• Task brief:
List every time of day that appears in the comment thread on whether GoTo is evil, including AM or PM, in the order they appear.

• Passage to read:
So tell me...NOW are gotos evil? *grin* I think all it really proves is that you have to be willing to wear the penalties of anything other than walking the entire string from one end to the other. Statisitical analysis (which is what i was trying to emulate while not really doing it) might allow us to find in advance more _likely_ locations of non-whitespace chars, but it is it really worth the penalty of either slower or harder to maintain code?

#### #re: Can you optimize this code ? (Is GoTo evil ?)

Friday, June 10, 2005 12:48 AM by bill

hey Jacob,

Actually that is probalby very efficient. I think I might switch to that not only becuase of that, but also it adds some consistency. Although one has to ask why Vb's Trim, and String.Trim don't use that ?? I wonder if they did some benchmarks on calling CharacterInfo.IsWhitespace(char) or not ? Then again maybe it's just because String.Trim is designed to do other things. I think that may be it. I haven't tested, but I think the CharacterInfo.Iswhitespace(char) is probalby the better choice... well it's my bet at this moment anyway

#### #re: Can you optimize this code ? (Is GoTo evil ?)

Friday, June 10, 2005 1:03 AM by bill

Hey Geoff,

uhm... speechless.... totally ...

<slap><slap> Ah, no I'm better.... yes, you have convinced me, GoTo is evil. give it an inch and someone will take it for a mile <bg>

i'm going for the easier to maintain code. I know the following is different code, but simple is good, you've convinced me. (well unless you tell me the perf suxs that is)

Public Function IsWhitespace(ByVal stringToCheck As String) As Boolean
IsWhitespace = True
Dim i As Int32

If stringToCheck Is Nothing OrElse stringToCheck.Length = 0 Then
Return True
End If

i = stringToCheck.Length
While IsWhitespace = True And i > 0
i -= 1
IsWhitespace = Char.IsWhiteSpace(stringToCheck.Chars(i))
End While

Return IsWhitespace

End Function

#### #re: Can you optimize this code ? (Is GoTo evil ?)

Friday, June 10, 2005 6:37 AM by bill

With respect to the statistical analysis as to where one should start the inquiry, if you're dealing with a random string, then the odds are highly in your favor that any character you start with will be non-whitespace. Though, no character has any more likelihood than any other.

• Data extract:
When ScGaN2 (space group R-3m) is calculated with PBEsol, the lowest zone-center optical phonon frequency (negative if imaginary) is 136.6 cm-1, the mean high-frequency relative permittivity is 8.978, the mean long-wavelength refractive index is 2.996 and the birefringence n$_∥$ − n$_⊥$ relative to the optic axis is -0.060.
We ran PBE on zinc blende ZnS (space group #216) ((001) plane strained biaxially by -2.4%) and found that its lowest zone-center optical phonon frequency (negative if imaginary) is 271.2 cm-1.
We ran PET-OMat-S (machine-learned potential) on CsY2CAs (space group P4mm) and found that its lowest zone-center optical phonon frequency (negative if imaginary) is 44.21 cm-1.
When a nanosheet of WTiSe$_4$ is calculated with PBEsol, the lowest zone-center optical phonon frequency (negative if imaginary) is 95.32 cm-1.
We ran PBEsol on cubic CsPbF3 (space group Pm-3m) (-1% uniaxial strain along [001]) and found that its lowest zone-center optical phonon frequency (negative if imaginary) is -79.45 cm-1.
We ran MACE-MPA-0 (machine-learned potential) on AlGa (space group #123) and found that its lowest zone-center optical phonon frequency (negative if imaginary) is 127.3 cm-1.
When Ag$_2$CrO$_4$ (space group #63) is calculated with MACE-MPA-0 (machine-learned potential), the lowest zone-center optical phonon frequency (negative if imaginary) is 32.65 cm-1.
We ran rigid-ion Morse (force field) on GeSiO$_4$ (space group #65) (+2.25% shear deformation between [001] and [100]) and found that its lowest zone-center optical phonon frequency (negative if imaginary) is 188.3 cm-1.
We ran PET-OMat-S (machine-learned potential) on PdIrSi (space group #189) and found that its lowest zone-center optical phonon frequency (negative if imaginary) is 52.01 cm-1.
We ran r²SCAN on RbPb$_2$PBr$_2$ (space group #187) ((0001) plane strained biaxially by -1%) and found that its lowest zone-center optical phonon frequency (negative if imaginary) is 37.04 cm-1.
We ran PBEsol on SiO$_2$ (space group #40) ((100) plane strained biaxially by -1%) and found that its lowest zone-center optical phonon frequency (negative if imaginary) is 21.63 cm-1, its mean high-frequency relative permittivity is 2.226 and its mean long-wavelength refractive index is 1.492. In the lab, unstrained SiO2 (amorphous) shows an electronic permittivity of 2.1. In the lab, unstrained SiO2 (quartz, P3121) shows a refractive index of 1.553 (at 589.3 nm, 293 K).
When TiCoCu$_2$ (space group #99) is calculated with PBEsol, the lowest zone-center optical phonon frequency (negative if imaginary) is 157.2 cm-1.
We ran r²SCAN on hexagonal MoP ((10$\bar{1}$0) plane strained biaxially by +2%) and found that its lowest zone-center optical phonon frequency (negative if imaginary) is 372.5 cm-1.
When HfSiC$_2$ (space group #186) is calculated with PET-MAD-S 1.6 (machine-learned potential), the lowest zone-center optical phonon frequency (negative if imaginary) is 52.08 cm-1.
When Fe$_2$PtCo (space group #47) is calculated with EAM (force field), the lowest zone-center optical phonon frequency (negative if imaginary) is 86.85 cm-1.
We ran PBEsol on tetragonal WSi$_2$ (space group #139) (-2% strain applied along the [001] axis) and found that its lowest zone-center optical phonon frequency (negative if imaginary) is 263.6 cm-1.
When ZrHf$_3$Si$_4$ (space group #47) is calculated with PET-MAD-S 1.6 (machine-learned potential), the lowest zone-center optical phonon frequency (negative if imaginary) is -64.71 cm-1.
We ran PBEsol on Al$_4$SbAs$_3$ (space group #215) ((001) plane strained biaxially by +1.5%) and found that its lowest zone-center optical phonon frequency (negative if imaginary) is 79.32 cm-1.
When Sr$_2$HfSnO$_6$ (space group #87) is calculated with LDA, the lowest zone-center optical phonon frequency (negative if imaginary) is -71.65 cm-1.
We ran PBE+D3(BJ) on Mo$_2$S$_3$Te (space group #156) (+1.5% strain applied along the [0001] axis) and found that its lowest zone-center optical phonon frequency (negative if imaginary) is 31.05 cm-1.
We ran PET-MAD-S 1.6 (machine-learned potential) on ScTi4TaGa8 (space group C2/m) and found that its lowest zone-center optical phonon frequency (negative if imaginary) is 44.01 cm-1.
When In2PSb (space group P-4m2) (on the lattice of In2PAs) is calculated with PBE, the lowest zone-center optical phonon frequency (negative if imaginary) is 28.30 cm-1.
When SnGeSTe (space group R3m) (-3.6% biaxial strain in the (0001) plane) is calculated with CHGNet 0.3.0 (machine-learned potential), the lowest zone-center optical phonon frequency (negative if imaginary) is -69.19 cm-1.
We ran r²SCAN on InBN$_2$ (space group #156) (in the GaBN$_2$ lattice) and found that its lowest zone-center optical phonon frequency (negative if imaginary) is 162.4 cm-1.
When cubic CsPbI$_3$ (pressure: 0.5 GPa) is calculated with LDA, the lowest zone-center optical phonon frequency (negative if imaginary) is -28.68 cm-1.
When ZnSnO$_2$ (space group #99) is calculated with MACE-MPA-0+D3(BJ) (machine-learned potential) (remark: doubtful: it relaxed to a cell whose proportions differ from the given one's by over 8%), the lowest zone-center optical phonon frequency (negative if imaginary) is 138.9 cm-1.
We ran MACE-MPA-0 (machine-learned potential) on ZrSiO4 (space group P63mc) and found that its lowest zone-center optical phonon frequency (negative if imaginary) is 25.80 cm-1.
We ran PBEsol on cubic SrTiO$_3$ (space group #221) ((001) plane strained biaxially by -0.75%) and found that its lowest zone-center optical phonon frequency (negative if imaginary) is -103.7 cm-1, its mean high-frequency relative permittivity is 6.339, its mean long-wavelength refractive index is 2.518 and its birefringence n$_∥$ − n$_⊥$ relative to the optic axis is -0.014. Experimentally, unstrained SrTiO3 (cubic, Pm-3m) has a refractive index of 2.38 (at 656.3 nm). Experimentally, unstrained SrTiO3 (perovskite, Pm-3m) has an electronic permittivity of 5.2. Experimentally, unstrained SrTiO3 (phase not stated) has a size of the birefringence of 0.0024 (single crystal, fully 18O-substituted, approximate low-temperature maximum, under 1.40 kV/cm along [110], rotating analyzer).
When LiTiV2O6 (space group Cm) is calculated with PET-OMat-S (machine-learned potential), the lowest zone-center optical phonon frequency (negative if imaginary) is 79.73 cm-1.
We ran PBE on antiperovskite Ca$_3$SbN (+1% strain applied along the [110] axis) and found that its lowest zone-center optical phonon frequency (negative if imaginary) is 100.3 cm-1.
We ran PET-OMat-S (machine-learned potential) on Sc$_5$In$_2$N$_7$ (space group #12) and found that its lowest zone-center optical phonon frequency (negative if imaginary) is 110.5 cm-1.
We ran PET-OMat-S+D3(BJ) (machine-learned potential) on AsAlN$_2$ (space group #156) and found that its lowest zone-center optical phonon frequency (negative if imaginary) is 100.4 cm-1.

• Final answer:
12:48 AM, 1:03 AM, 6:37 AM